Many of the cases of run-together text or broken strings already existed in the PDFs before import into DT Pro. I’ve also seen such text in the Windows environment.
So (a) although I’ve experimented a bit, I don’t have any statistics comparing PDFKit to pdftotext; and (b) as I see the phenomenon in some PDFs that i’ve downloaded as an already-existing situation and © most of my PDFs are large enough that DT Pro searches will find them anyway – for the moment I’m treating this as a minor aggravation.
I’ve OCR’d several thousand pages. Last night I scanned/OCR’d a number of pages into a new DT Pro database, so I’ve got some statistics on the occurrence of run-togethers in this database (I browsed the Concordance):
- 54 run-together words (probably more; I didn’t look at strings of less than 6 characters, and did quick inspections)
- 10,976 unique words
- 57,647 total words
The percentage of run-togethers is pretty small. All but a couple of them had a frequency of 1 (“andthe” had a frequency of 2).
Did they result from OCR recognition errors, errors in saving as PDF+text in the OCR plugin to DT Pro, or errors in capture by DT Pro? I don’t know.
As a practical matter, although I wish there were no errors at all, I’m delighted by the quality of searchable text in this database. I’ve had to evaluate lots of experimental data resulting, e.g. from chemical analysis.
From that perspective, the frequency of errors in this data set would be acceptable. In real-world sampling and analysis events there are always going to be some "errors’ resulting from variables – sampling errors, choice of analytical methodology, instrumentation variables, etc.

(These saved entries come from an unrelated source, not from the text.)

Q: What does r2SCAN+rVV10 give for CaSHI in P63mc?
A: The calculated density is 3.08 g/cm³, the energy relative to competing phases is 15 meV atom⁻¹ and the atomization energy per atom is 3.63 eV/atom.

Task: estimate the r2SCAN+rVV10 result for Ga2SiTe in P-3m1.
Answer: calculated density 4.80 g/cm³, energy relative to competing phases 101 meV atom⁻¹, atomization energy per atom 3.45 eV/atom and D(EF) 0.10 per eV per atom

Task: estimate the DFT-r2SCAN result for Rb2MgO2 in Ibam.
Answer: calculated density 3.98 g/cm³, energy relative to competing phases 3 meV atom⁻¹ and atomization energy per atom 3.60 eV/atom

Task: estimate the r2SCAN+rVV10 result for Ho5AsTe5 in C2/m.
Answer: calculated density 7.88 g/cm³, energy relative to competing phases 14 meV atom⁻¹ and D(EF) 0.32 per eV per atom

Q: What does r2SCAN+rVV10 give for Pt2AgSe3 in P-3m1?
A: The calculated density is 10.00 g/cm³, the energy relative to competing phases is -13 meV atom⁻¹ and the atomization energy per atom is 4.28 eV/atom.

Q: What does DFT-r2SCAN give for Bi15PdSc16S48 in P1?
A: The calculated density is 4.81 g/cm³, the energy relative to competing phases is 58 meV atom⁻¹ and the atomization energy per atom is 4.31 eV/atom.

Task: estimate the DFT-r2SCAN result for Ga4As2O9 in Pbam.
Answer: calculated density 5.15 g/cm³, energy relative to competing phases 11 meV atom⁻¹ and atomization energy per atom 4.65 eV/atom

Q: What does r2SCAN+rVV10 give for zinc-blende vanadium arsenide?
A: The calculated density is 4.62 g/cm³, the atomization energy per atom is 4.08 eV/atom and the D(EF) is 0.312 per eV per atom.
When VAs (Pnma) is measured, the density is 6.28 g/cm³.

Q: What does r2SCAN+rVV10 give for SbSe2 in C2/m?
A: The calculated density is 5.64 g/cm³, the energy relative to competing phases is -2 meV atom⁻¹ and the atomization energy per atom is 2.98 eV/atom.

Task: estimate the DFT-r2SCAN result for Y12Si5S28 in P3.
Answer: calculated density 3.67 g/cm³, energy relative to competing phases 19 meV atom⁻¹ and atomization energy per atom 5.30 eV/atom
When Y6Si2.5S14 (alloy, hexagonal, P63) is measured, the density is 3.749 g/cm³ (173 K, X-ray density).

Task: estimate the DFT-r2SCAN result for rhombohedral aluminum carbide in R-3m.
Answer: calculated density 2.98 g/cm³ and atomization energy per atom 5.54 eV/atom
Measurements on Al4C3 (R-3m) find a density of 2.99 g/cm³ (specific gravity).

Task: estimate the DFT-r2SCAN result for SnCu2Tl2Te4 in Fmm2.
Answer: calculated density 7.36 g/cm³, energy relative to competing phases 24 meV atom⁻¹ and atomization energy per atom 2.92 eV/atom

Q: What does DFT-r2SCAN give for Sn15CuFe48 in Fmm2?
A: The calculated density is 8.37 g/cm³, the energy relative to competing phases is 71 meV atom⁻¹, the atomization energy per atom is 4.25 eV/atom and the D(EF) is 0.45 per eV per atom.

Q: What does DFT-r2SCAN give for SnMo3Nb3Si in R3?
A: The calculated density is 8.97 g/cm³, the energy relative to competing phases is 41 meV atom⁻¹, the atomization energy per atom is 5.79 eV/atom and the D(EF) is 0.38 per eV per atom.

Q: What does DFT-r2SCAN give for OsMnDy in Imma?
A: The calculated density is 12.61 g/cm³, the energy relative to competing phases is -46 meV atom⁻¹ and the D(EF) is 0.66 per eV per atom.

Task: estimate the DFT-PBEsol result for YRh2Ge2 in I4/mmm.
Answer: calculated density 8.56 g/cm³, energy relative to competing phases -25 meV atom⁻¹ and D(EF) 0.50 per eV per atom

Task: estimate the DFT-r2SCAN result for Ti2TaInC2 in P63/mmc.
Answer: calculated density 8.40 g/cm³, atomization energy per atom 6.67 eV/atom and D(EF) 0.291 per eV per atom

Task: estimate the r2SCAN+rVV10 result for ordered GeSe0.875S0.125 in P-1.
Answer: calculated density 5.18 g/cm³, energy relative to competing phases 30 meV atom⁻¹ and atomization energy per atom 3.62 eV/atom

Q: What does DFT-r2SCAN give for Nb48BeSi15 in P1?
A: The calculated density is 7.49 g/cm³, the energy relative to competing phases is 22 meV atom⁻¹, the atomization energy per atom is 6.43 eV/atom and the D(EF) is 0.60 per eV per atom.

Task: estimate the DFT-r2SCAN result for NbSc7N8 in Fm-3m.
Answer: calculated density 4.82 g/cm³, energy relative to competing phases 9 meV atom⁻¹, atomization energy per atom 6.65 eV/atom and D(EF) 0.14 per eV per atom

Q: What does DFT-r2SCAN give for ScYSe3 in Pnma?
A: The calculated density is 5.07 g/cm³, the energy relative to competing phases is 22 meV atom⁻¹ and the atomization energy per atom is 5.21 eV/atom.

Task: estimate the DFT-r2SCAN result for RuTh2 in I4/mcm (nonmagnetic calculation).
Answer: calculated density 12.28 g/cm³, atomization energy per atom 6.40 eV/atom and D(EF) 0.905 per eV per atom

Q: What does DFT-r2SCAN give for Bi4HgPd6Sr in P-1?
A: The calculated density is 11.07 g/cm³, the energy relative to competing phases is 49 meV atom⁻¹, the atomization energy per atom is 3.37 eV/atom and the D(EF) is 0.39 per eV per atom.

Task: estimate the r2SCAN+rVV10 result for LiNaTe in P4/nmm.
Answer: calculated density 3.55 g/cm³, energy relative to competing phases -21 meV atom⁻¹ and atomization energy per atom 2.91 eV/atom

Task: estimate the DFT-r2SCAN result for Zr5C3Sb2 in R-3m.
Answer: calculated density 7.18 g/cm³, energy relative to competing phases 7 meV atom⁻¹, atomization energy per atom 6.57 eV/atom and D(EF) 0.40 per eV per atom

Q: What does DFT-r2SCAN give for MoSc in Fd-3m?
A: The calculated density is 6.45 g/cm³, the energy relative to competing phases is 177 meV atom⁻¹, the atomization energy per atom is 4.65 eV/atom and the D(EF) is 1.61 per eV per atom.

Task: estimate the r2SCAN+rVV10 result for W11Ta5 in Pm.
Answer: calculated density 18.65 g/cm³, energy relative to competing phases 25 meV atom⁻¹, atomization energy per atom 8.47 eV/atom and D(EF) 0.37 per eV per atom

Task: estimate the r2SCAN+rVV10 result for GaInSe3 in P61.
Answer: calculated density 5.26 g/cm³, energy relative to competing phases -10 meV atom⁻¹ and atomization energy per atom 3.44 eV/atom

Task: estimate the DFT-r2SCAN result for Cu3Ni2La in P6/mmm.
Answer: calculated density 8.44 g/cm³, energy relative to competing phases -3 meV atom⁻¹, atomization energy per atom 4.35 eV/atom and D(EF) 0.33 per eV per atom

Q: What does DFT-r2SCAN give for Cu2Sr3Ge3 in Pnma?
A: The calculated density is 5.15 g/cm³, the energy relative to competing phases is 41 meV atom⁻¹, the atomization energy per atom is 3.60 eV/atom and the D(EF) is 0.54 per eV per atom.

Task: estimate the r2SCAN+rVV10 result for CdTlLiSe3 in Cm.
Answer: calculated density 5.68 g/cm³, energy relative to competing phases 5 meV atom⁻¹ and atomization energy per atom 2.94 eV/atom

Task: estimate the r2SCAN+rVV10 result for AgLiO in I4/mmm.
Answer: calculated density 5.58 g/cm³, energy relative to competing phases 9 meV atom⁻¹ and atomization energy per atom 3.67 eV/atom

If I were to seek better accuracy I could look up (from the Concordance view) the documents that have run-togethers and correct them. For the purposes of this database I’m not going to bother. Text editing can be done in PDF, but it’s a major hassle. If important, I’ll correct the error by placing the corrected string in the Comment field.
Bottom line: the universe isn’t fair. Always expect that PDFs you download from others may have some text glitches, and that those you create may have them. So a DT Pro Phrase or Spelling or Concordance approach may find that document that has a hidden glitch. To find it using regular search approaches, a workaround would be to “unpack/retype” the run-together (or broken) string in the Comments field.
Fortunately, there’s usually enough redundancy of text content in documents that the occasional glitch won’t keep that document from being found.